TASK DETAILS.
Output only the stretch of the listing that starts at the line containing "a single W adatom" and ends at the line containing "the gas-phase ion-pair", reproduced exactly with both ends.

[[ EXTRACTED ENTRIES, beginning ]]

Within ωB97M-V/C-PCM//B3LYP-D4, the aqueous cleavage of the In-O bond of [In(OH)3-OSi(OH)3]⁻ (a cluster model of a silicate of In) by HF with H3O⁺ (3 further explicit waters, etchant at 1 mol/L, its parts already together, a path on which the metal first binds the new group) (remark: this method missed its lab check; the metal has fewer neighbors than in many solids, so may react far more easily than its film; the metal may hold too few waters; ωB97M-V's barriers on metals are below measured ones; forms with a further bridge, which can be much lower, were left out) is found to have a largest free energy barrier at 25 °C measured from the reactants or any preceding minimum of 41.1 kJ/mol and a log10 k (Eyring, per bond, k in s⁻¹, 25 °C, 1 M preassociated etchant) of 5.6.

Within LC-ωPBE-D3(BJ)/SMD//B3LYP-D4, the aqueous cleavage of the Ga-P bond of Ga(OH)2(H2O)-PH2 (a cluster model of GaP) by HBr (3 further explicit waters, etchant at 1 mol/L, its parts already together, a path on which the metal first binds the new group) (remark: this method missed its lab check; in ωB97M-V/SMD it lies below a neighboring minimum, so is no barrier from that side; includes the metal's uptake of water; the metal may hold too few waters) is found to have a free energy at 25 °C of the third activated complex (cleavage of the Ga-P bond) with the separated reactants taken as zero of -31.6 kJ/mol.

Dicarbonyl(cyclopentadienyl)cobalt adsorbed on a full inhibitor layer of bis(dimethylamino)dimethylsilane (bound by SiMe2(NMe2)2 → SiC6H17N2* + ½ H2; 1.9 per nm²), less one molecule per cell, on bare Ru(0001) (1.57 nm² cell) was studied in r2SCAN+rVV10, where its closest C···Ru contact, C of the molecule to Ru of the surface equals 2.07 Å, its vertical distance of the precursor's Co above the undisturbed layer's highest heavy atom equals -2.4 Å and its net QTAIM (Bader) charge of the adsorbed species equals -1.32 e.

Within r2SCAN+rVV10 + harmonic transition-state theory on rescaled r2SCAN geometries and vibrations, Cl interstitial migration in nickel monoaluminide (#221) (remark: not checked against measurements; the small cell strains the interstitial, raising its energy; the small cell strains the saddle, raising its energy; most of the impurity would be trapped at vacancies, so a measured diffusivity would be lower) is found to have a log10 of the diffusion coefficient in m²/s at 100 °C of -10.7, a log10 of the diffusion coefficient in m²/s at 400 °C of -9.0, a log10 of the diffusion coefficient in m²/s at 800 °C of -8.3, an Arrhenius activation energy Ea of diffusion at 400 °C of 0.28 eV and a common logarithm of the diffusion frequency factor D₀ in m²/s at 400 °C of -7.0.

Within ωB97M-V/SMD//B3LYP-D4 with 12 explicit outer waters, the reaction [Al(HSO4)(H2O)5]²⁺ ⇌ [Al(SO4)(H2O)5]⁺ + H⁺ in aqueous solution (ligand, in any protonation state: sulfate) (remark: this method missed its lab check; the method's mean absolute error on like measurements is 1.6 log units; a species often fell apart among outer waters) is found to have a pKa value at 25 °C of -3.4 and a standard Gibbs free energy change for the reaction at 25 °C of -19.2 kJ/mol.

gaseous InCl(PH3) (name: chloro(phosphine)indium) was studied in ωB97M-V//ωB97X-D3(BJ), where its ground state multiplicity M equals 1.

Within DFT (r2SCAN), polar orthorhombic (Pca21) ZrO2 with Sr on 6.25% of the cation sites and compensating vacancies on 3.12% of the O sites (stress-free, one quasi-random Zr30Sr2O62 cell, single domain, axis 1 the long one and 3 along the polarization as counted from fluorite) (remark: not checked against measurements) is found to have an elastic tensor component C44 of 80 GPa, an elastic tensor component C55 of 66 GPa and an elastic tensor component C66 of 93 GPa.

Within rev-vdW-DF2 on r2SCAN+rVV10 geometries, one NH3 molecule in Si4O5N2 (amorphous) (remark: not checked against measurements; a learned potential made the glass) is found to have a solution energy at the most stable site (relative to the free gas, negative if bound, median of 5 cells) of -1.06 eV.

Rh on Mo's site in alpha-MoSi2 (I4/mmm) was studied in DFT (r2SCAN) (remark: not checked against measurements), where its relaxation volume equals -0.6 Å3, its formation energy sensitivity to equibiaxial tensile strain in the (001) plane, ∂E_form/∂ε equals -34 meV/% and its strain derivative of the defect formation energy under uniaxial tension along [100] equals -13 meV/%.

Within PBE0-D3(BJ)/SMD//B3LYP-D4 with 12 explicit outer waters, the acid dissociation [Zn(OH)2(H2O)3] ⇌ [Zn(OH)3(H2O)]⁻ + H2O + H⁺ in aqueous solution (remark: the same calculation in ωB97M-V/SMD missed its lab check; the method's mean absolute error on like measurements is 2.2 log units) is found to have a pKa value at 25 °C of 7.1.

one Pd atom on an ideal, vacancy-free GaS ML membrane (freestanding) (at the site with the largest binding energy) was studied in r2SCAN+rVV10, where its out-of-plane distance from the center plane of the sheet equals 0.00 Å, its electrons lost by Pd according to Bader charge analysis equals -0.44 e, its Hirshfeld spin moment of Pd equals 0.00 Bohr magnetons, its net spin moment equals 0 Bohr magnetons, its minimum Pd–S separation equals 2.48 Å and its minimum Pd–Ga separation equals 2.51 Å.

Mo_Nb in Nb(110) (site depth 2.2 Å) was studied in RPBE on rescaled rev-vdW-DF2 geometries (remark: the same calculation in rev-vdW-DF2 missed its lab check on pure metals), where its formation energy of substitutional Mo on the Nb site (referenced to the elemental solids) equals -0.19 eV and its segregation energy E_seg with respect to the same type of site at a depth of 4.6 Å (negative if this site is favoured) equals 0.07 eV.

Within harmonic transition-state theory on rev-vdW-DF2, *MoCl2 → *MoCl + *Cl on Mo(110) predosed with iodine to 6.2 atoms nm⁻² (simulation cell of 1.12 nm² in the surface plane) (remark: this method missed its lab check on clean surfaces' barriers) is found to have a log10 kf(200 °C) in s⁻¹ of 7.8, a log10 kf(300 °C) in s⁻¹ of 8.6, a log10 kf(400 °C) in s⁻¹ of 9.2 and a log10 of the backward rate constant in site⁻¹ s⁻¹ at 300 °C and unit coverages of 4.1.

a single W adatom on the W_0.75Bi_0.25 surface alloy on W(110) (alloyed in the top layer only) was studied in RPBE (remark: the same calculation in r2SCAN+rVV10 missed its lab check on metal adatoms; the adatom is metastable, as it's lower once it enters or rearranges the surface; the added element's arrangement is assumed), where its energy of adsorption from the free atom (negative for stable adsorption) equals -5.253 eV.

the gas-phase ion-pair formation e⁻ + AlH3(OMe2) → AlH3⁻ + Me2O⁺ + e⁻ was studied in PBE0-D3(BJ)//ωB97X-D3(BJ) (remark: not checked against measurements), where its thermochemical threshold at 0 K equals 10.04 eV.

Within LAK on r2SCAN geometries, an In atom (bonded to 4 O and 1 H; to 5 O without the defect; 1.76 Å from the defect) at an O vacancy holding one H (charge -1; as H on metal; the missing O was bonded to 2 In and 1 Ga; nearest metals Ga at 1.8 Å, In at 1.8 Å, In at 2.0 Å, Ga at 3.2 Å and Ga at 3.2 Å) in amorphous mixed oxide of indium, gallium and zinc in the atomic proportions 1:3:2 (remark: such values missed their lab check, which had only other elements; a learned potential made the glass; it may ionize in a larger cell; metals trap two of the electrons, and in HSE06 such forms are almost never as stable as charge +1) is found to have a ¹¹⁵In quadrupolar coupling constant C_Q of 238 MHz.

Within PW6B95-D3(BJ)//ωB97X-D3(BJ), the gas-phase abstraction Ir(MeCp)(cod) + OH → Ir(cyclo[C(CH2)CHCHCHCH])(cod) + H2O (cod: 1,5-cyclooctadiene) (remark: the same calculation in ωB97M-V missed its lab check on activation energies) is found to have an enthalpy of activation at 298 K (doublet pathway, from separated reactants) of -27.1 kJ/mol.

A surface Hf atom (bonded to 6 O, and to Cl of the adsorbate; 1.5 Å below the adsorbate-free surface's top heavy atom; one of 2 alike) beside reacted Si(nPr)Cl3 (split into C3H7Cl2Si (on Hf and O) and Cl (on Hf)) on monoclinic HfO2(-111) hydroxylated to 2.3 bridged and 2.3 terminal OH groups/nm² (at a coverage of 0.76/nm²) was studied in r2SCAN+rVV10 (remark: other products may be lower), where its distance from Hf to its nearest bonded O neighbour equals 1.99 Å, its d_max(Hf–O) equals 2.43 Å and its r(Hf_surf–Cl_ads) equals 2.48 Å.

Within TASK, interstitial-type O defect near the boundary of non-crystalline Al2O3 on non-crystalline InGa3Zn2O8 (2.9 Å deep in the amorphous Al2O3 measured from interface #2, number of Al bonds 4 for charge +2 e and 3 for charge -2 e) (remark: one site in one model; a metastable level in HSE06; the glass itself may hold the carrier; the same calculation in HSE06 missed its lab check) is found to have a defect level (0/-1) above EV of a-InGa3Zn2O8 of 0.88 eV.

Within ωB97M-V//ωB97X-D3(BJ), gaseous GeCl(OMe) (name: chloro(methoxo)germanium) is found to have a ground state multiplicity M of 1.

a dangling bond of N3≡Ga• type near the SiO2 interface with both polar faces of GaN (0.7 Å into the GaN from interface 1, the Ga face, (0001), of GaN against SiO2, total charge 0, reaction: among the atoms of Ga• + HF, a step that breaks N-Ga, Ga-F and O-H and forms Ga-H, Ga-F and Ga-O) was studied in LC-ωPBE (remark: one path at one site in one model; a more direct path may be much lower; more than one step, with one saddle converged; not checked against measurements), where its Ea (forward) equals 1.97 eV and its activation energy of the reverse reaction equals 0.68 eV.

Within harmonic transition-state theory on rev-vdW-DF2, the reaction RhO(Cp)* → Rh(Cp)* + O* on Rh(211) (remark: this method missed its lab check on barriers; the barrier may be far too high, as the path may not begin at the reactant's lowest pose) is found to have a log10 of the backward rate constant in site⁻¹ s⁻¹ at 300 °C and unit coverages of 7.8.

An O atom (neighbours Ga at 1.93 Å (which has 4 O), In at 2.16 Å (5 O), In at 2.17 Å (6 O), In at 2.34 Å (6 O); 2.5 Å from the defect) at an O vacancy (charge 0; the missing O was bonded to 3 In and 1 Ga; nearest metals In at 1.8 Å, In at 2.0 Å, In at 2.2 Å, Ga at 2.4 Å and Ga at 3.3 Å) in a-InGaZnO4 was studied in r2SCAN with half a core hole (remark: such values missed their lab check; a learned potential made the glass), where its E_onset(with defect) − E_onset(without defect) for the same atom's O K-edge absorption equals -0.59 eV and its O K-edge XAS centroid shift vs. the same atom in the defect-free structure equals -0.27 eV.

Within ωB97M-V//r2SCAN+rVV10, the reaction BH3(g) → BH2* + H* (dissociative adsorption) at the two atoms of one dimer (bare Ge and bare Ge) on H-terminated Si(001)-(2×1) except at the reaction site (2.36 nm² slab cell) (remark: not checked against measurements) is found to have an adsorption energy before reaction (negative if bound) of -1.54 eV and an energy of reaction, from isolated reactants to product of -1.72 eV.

[[ EXTRACTED ENTRIES, end ]]
[[ EXTRACTED ENTRIES, beginning ]]

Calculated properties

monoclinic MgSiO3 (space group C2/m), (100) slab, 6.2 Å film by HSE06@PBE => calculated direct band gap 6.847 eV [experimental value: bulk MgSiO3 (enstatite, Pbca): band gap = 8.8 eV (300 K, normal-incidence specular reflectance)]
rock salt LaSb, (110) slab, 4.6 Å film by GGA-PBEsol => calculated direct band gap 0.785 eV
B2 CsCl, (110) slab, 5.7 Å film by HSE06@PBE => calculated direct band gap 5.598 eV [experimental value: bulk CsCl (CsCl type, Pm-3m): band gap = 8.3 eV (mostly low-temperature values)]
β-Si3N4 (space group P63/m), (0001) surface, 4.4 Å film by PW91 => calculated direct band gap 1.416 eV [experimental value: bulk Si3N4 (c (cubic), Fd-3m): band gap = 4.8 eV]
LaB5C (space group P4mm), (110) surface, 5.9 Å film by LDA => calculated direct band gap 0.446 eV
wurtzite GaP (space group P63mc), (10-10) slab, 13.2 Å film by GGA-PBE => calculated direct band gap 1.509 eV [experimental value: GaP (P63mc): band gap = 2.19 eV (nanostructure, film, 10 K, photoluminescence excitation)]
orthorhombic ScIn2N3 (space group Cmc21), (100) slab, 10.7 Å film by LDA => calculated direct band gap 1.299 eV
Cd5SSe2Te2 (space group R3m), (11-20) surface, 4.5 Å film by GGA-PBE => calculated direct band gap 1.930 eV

[[ EXTRACTED ENTRIES, end ]]

EXPECTED OUTPUT.
a single W adatom on the W_0.75Bi_0.25 surface alloy on W(110) (alloyed in the top layer only) was studied in RPBE (remark: the same calculation in r2SCAN+rVV10 missed its lab check on metal adatoms; the adatom is metastable, as it's lower once it enters or rearranges the surface; the added element's arrangement is assumed), where its energy of adsorption from the free atom (negative for stable adsorption) equals -5.253 eV.

the gas-phase ion-pair formation e⁻ + AlH3(OMe2) → AlH3⁻ + Me2O⁺ + e⁻ was studied in PBE0-D3(BJ)//ωB97X-D3(BJ) (remark: not checked against measurements), where its thermochemical threshold at 0 K equals 10.04 eV.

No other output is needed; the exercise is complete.